:: TASK LIST ::
- A) Using the thread on compression ratio, answer these short questions, marking the answers the same way.
(i) Which kernel version is given for SL6?
(ii) From how many hosts are log files copied to the partition?
(iii) To what size is the maximum length of compressed data per round hardcoded?
- B) Say yes or no to whether each statement agrees with the thread on compression ratio, and quote the words that decide it.
(i) The RAID5 setup has 6 HDDs.
(ii) As implemented in btrfs, lzo handles each page on its own.
(iii) The regular log files are plain text.

Thread (6 messages) 6 messages, 5 authors, 2011-06-20

Re: compression ratio

From: David Sterba <hidden>
Date: 2011-06-20 13:46:19

Hi,

On Mon, Jun 20, 2011 at 03:29:45PM +0400, Proskurin Kirill wrote:
What we have:
SL6 - kernel 2.6.32-131.2.1.el6.x86_64
mdadm RAID5 with 8 HDD - 27T partition.
btw .32 is very old
Mount options is "noatime,noacl,compress-force"
I use scribe daemon to copy log files from 200 hosts to that
partition for stress testing.

But I found what compression ratio is really small.
It is and it will be due to nature of compression method used and the
constraints given:

* compression has to be fast, only real-time methods can be considered
  which have natural speed/ratio tradeoff
* you're using zlib (lzo was added recently), which is not that fast and
  does not have a great compression ratio
* there is maximum length of compressed data per round, it's hardcoded
  to 128KB by now
* zlib works in streaming mode, which compresses whole 128KB with
  dictionary reused
* lzo (as implemented in btrfs) however does not reuse dictionary and
  compresses each page separately; resulting size is even bigger than it
  would be when full 128KB were compressed
Partition is full of regular log files - plain text. Most of them a
big ones(10-20Gb) and they grow in realtime.

:: DATA SECTION ::
Calculated properties

Ti$_{5}$Zr$_{2}$N$_{8}$ in C2/m | r2SCAN | magnetization M 0.0 μB/atom
CaN$_{2}$H$_{4}$ in I$\bar{4}$2d | r2SCAN | enthalpy of formation -0.6 eV per atom; vs expt.: CaN2H4 (I41/amd): formation enthalpy -384 kJ/mol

:: ANSWERS TO THIS EXERCISE ::
- A)
(i) 2.6.32-131.2.1.el6.x86_64
(ii) 200
(iii) 128KB

- B)
(i) No: "mdadm RAID5 with 8 HDD"
(ii) Yes: "compresses each page separately"
(iii) Yes: "Partition is full of regular log files - plain text."